EXERCISE OBJECTIVE: Check the statements against the issue on table annotations. For each one, write yes if it agrees with the issue or no if it does not, and quote the words that decide it. (a) The change was first motivated by a wish to support markdown tables. (b) The authors wanted to support tables as a general purpose layout tool. (c) Well-structured tabular data can be used to power charts and graphs.

++++ PAGE EXCERPT ++++

Table and DataSet offset annotations

Open colin-alexa opened this issue 1 year ago • 0 comments

TL;DR

This adds a facility for adding tabular ("table-like", e.g. csv- or sql-compatible) data to offset documents, alongside a simple way to display that data using a table. Conversion and rendering logic is added for github-flavored markdown tables and for html tables which are exactly equivalent to those produced by github-flavored markdown.

The Pitch

The initial motivation for this change came from a desire to support markdown tables. As we considered the possibilities of table formatting we realized we didn't want to support tables as a general purpose layout tool. Rather, we felt it was more interesting and more useful to provide facilities around tabular data, or data which resembles a database table.

HTML and markdown tables are one obvious potential instance of tabular data, but the more interesting possibilities lie outside of the obvious. Well-structured tabular data can be used to power charts and graphs and other data visualizations. Even just more visually-complex table-like views (like product comparison tables) become simple to represent once we have a way of reasoning about tabular data in and of itself in the document.

In this paradigm, a typical rows and columns table layout is just one straightforward visualization of a set of tabular data, not conceptually distinct from something like a pie chart.

++++ INPUT DATA ++++

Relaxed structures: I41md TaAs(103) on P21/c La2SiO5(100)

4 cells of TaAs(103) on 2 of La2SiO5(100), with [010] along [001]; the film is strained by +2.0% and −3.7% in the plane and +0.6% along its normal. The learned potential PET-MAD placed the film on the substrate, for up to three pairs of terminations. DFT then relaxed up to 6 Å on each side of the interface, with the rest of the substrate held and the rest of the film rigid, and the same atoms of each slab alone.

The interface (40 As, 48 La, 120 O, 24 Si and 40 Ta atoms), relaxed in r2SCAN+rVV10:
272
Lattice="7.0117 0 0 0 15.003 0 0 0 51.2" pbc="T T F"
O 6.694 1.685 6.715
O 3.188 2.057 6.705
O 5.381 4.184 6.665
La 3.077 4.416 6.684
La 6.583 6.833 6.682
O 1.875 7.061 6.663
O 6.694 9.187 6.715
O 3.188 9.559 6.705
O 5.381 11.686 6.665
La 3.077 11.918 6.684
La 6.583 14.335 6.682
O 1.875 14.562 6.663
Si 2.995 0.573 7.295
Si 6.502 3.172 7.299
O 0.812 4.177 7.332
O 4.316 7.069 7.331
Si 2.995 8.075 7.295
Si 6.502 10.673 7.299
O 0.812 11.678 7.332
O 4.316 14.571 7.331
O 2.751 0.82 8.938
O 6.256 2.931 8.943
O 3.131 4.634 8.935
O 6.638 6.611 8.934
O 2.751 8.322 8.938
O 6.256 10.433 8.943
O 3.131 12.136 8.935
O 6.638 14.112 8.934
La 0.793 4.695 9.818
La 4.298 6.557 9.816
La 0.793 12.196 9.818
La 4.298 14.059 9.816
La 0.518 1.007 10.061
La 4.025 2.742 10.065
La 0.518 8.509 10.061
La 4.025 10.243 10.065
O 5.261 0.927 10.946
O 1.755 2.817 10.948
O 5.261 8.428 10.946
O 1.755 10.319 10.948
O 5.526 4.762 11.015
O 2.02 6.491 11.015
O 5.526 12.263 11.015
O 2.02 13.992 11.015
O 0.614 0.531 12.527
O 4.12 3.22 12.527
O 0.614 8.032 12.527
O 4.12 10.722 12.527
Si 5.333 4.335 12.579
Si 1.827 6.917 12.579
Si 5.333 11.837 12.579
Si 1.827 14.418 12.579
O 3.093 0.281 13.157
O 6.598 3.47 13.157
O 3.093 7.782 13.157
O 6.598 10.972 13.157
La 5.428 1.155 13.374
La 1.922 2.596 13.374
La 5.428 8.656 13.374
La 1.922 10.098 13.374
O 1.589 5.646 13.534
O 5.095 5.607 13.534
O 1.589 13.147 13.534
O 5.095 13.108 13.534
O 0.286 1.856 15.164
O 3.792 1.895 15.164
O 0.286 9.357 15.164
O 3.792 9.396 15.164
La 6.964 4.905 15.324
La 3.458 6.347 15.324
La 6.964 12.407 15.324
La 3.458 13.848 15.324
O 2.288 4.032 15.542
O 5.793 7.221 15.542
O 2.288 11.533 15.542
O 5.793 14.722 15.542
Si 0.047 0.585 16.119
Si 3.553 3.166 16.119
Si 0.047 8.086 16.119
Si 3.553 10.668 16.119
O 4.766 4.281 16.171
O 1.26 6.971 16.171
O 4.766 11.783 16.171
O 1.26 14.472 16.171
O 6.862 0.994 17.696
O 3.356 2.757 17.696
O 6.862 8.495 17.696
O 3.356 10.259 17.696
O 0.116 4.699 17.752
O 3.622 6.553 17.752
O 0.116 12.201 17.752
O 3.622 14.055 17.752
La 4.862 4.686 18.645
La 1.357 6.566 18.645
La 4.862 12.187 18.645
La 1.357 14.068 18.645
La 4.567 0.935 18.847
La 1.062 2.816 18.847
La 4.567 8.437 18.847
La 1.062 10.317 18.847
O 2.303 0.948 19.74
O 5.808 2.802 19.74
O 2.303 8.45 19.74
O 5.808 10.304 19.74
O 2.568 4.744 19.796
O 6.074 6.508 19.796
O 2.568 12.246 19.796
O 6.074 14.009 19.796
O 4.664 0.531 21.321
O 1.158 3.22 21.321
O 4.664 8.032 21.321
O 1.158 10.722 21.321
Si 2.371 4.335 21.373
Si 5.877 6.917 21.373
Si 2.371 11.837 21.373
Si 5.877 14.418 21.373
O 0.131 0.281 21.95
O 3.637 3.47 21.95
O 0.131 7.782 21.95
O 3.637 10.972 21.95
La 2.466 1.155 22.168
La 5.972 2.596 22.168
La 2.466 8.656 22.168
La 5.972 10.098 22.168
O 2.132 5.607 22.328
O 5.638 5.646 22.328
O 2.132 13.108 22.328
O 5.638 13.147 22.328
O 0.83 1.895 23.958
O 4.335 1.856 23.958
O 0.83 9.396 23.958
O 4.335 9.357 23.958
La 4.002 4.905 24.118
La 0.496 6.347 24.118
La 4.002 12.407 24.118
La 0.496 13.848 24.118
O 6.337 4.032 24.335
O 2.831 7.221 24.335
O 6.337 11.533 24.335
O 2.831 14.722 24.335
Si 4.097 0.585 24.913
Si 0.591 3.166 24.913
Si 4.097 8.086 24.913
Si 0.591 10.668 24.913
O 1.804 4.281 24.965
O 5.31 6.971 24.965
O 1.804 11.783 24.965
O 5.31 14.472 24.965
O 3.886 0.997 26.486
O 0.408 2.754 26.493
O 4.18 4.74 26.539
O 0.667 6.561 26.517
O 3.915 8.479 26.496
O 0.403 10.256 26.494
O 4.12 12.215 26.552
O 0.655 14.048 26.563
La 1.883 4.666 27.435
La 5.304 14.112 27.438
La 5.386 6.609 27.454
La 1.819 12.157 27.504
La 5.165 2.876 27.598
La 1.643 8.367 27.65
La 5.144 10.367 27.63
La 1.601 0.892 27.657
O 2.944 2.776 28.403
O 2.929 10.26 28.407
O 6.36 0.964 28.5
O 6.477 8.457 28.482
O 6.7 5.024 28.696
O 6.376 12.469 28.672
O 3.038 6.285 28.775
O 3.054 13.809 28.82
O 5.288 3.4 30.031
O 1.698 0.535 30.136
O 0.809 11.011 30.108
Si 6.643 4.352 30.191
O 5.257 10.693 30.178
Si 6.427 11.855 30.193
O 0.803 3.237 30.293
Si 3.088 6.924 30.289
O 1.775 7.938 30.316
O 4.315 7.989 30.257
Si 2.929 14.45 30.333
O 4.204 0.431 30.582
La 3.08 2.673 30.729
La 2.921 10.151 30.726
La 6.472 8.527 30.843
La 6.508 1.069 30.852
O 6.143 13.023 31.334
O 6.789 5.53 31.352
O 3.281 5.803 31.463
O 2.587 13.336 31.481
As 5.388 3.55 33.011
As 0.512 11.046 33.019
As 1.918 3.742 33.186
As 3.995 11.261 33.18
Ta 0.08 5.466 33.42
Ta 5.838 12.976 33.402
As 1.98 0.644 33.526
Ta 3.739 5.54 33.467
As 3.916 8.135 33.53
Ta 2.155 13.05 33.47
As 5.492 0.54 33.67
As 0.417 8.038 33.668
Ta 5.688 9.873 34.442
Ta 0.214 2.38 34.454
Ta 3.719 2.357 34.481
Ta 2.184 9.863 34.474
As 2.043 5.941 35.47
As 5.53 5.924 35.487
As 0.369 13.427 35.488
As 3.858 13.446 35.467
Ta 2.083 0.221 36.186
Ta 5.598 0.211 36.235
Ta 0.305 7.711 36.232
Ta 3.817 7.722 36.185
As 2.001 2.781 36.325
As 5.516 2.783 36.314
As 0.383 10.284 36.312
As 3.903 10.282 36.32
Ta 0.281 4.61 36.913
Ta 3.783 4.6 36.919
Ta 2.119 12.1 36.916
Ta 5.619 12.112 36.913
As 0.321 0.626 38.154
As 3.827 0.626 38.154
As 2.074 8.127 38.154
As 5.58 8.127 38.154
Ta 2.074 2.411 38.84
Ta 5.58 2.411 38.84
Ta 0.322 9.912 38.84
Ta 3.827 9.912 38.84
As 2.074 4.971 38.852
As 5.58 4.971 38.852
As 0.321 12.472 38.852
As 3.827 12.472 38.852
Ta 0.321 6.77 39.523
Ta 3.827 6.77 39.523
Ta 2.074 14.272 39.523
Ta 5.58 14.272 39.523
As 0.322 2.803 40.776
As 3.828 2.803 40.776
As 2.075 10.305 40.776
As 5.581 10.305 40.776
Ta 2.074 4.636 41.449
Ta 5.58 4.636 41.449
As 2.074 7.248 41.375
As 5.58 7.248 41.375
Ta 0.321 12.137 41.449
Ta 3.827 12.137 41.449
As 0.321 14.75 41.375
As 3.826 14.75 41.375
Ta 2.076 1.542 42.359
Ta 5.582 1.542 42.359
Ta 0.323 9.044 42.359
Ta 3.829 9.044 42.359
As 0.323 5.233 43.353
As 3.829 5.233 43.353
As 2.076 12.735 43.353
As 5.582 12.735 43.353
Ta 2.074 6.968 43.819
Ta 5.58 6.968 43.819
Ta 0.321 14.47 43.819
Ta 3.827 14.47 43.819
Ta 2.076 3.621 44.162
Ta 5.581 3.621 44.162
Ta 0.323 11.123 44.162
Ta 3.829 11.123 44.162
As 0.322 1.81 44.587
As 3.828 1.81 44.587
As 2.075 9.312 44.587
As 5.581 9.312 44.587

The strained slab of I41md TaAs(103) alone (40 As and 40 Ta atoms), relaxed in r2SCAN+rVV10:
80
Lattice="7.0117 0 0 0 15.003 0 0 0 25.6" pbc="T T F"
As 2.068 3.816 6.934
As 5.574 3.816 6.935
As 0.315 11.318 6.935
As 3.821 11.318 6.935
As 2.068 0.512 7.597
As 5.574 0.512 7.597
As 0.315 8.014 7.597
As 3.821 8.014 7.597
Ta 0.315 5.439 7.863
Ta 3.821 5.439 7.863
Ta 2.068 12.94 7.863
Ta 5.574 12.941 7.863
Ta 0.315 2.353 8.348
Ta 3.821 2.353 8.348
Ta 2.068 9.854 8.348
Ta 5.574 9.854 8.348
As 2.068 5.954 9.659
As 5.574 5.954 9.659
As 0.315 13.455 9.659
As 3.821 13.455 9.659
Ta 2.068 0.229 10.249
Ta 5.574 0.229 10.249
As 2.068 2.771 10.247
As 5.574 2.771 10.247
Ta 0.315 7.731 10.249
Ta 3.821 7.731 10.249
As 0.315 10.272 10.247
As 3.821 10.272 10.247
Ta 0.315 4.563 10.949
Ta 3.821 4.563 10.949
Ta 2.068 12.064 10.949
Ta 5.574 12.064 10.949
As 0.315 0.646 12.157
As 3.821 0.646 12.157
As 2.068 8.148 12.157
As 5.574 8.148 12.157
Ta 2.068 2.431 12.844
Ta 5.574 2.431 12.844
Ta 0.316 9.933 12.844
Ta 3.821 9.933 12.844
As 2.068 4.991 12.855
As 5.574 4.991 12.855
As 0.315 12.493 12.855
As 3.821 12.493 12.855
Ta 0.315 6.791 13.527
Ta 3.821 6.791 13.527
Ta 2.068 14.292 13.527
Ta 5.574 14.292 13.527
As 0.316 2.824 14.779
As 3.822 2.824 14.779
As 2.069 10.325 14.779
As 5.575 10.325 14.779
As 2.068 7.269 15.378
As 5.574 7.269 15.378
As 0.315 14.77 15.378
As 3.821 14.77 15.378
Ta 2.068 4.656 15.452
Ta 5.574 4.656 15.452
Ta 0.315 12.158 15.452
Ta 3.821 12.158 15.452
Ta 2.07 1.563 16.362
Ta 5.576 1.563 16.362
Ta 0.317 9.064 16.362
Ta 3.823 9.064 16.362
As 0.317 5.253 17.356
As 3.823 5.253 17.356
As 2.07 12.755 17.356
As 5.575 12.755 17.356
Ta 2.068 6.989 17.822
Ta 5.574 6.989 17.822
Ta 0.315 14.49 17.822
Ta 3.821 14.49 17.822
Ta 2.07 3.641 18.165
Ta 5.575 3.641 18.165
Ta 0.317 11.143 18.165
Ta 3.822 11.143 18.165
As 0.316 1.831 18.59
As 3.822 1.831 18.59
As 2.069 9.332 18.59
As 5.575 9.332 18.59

++++
++++ INPUT DATA ++++

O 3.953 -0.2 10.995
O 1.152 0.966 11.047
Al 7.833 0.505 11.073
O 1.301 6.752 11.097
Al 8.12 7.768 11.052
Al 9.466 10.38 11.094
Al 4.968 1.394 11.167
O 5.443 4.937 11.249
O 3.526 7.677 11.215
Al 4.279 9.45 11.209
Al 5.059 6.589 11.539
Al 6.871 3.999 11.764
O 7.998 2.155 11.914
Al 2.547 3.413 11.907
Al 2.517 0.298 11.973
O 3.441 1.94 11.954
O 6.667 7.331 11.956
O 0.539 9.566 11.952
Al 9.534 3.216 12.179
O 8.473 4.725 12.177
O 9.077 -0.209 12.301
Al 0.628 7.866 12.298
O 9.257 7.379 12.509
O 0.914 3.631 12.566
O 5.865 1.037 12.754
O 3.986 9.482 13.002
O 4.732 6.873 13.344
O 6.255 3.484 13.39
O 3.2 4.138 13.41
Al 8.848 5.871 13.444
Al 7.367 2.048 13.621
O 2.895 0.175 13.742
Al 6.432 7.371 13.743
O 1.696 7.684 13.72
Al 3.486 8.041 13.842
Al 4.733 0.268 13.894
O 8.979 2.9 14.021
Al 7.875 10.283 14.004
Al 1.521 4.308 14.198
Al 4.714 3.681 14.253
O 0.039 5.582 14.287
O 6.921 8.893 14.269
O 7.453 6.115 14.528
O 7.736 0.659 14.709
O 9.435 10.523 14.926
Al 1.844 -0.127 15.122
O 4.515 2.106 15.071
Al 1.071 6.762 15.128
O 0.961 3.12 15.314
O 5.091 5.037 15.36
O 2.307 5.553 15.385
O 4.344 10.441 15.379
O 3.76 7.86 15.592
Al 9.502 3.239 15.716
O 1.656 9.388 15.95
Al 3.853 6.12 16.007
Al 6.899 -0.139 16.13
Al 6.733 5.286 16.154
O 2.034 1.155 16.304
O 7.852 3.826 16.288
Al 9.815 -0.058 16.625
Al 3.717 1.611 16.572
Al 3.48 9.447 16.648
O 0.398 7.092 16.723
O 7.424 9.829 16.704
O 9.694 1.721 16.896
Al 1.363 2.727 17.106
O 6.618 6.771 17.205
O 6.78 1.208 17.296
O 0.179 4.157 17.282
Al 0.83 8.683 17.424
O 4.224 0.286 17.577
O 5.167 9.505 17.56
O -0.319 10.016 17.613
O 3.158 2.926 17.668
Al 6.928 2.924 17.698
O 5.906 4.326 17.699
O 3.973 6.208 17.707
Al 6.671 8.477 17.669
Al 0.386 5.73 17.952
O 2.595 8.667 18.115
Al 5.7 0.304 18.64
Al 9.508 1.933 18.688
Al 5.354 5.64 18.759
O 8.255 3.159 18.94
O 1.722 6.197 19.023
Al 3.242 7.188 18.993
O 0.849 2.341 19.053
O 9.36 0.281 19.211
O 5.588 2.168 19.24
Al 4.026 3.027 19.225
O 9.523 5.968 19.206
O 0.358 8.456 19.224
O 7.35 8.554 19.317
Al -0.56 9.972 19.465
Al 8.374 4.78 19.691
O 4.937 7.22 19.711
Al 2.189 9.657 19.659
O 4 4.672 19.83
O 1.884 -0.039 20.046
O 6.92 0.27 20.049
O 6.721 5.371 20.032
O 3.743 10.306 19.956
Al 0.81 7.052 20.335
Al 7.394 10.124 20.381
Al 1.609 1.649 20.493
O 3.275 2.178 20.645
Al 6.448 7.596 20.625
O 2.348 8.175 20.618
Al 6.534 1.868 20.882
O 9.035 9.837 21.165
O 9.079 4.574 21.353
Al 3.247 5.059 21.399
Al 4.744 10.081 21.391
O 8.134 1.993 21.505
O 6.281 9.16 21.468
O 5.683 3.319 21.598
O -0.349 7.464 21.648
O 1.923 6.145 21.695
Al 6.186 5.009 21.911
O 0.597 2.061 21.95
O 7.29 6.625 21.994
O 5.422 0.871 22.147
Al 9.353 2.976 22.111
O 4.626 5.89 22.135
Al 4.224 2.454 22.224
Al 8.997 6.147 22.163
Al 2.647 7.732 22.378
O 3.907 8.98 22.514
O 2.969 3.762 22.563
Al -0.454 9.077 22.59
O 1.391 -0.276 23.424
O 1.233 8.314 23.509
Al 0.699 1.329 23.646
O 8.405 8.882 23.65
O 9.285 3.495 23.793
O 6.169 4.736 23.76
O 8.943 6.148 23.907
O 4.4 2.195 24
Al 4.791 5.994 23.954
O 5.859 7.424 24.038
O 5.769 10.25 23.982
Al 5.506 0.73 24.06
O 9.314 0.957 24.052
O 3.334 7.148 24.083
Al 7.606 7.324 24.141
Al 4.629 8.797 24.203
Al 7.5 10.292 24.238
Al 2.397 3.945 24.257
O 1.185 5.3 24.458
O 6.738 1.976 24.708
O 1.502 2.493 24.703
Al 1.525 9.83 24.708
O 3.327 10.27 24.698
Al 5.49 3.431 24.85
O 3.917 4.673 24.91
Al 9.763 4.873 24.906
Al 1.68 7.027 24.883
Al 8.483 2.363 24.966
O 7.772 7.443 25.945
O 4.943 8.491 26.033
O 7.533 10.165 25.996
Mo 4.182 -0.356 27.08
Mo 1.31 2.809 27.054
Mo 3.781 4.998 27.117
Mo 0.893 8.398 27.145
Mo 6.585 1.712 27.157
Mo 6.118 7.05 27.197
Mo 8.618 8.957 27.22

++++

EXERCISE ANSWER:
(a) Yes: "The initial motivation for this change came from a desire to support markdown tables."
(b) No: "we realized we didn't want to support tables as a general purpose layout tool"
(c) Yes: "Well-structured tabular data can be used to power charts and graphs and other data visualizations."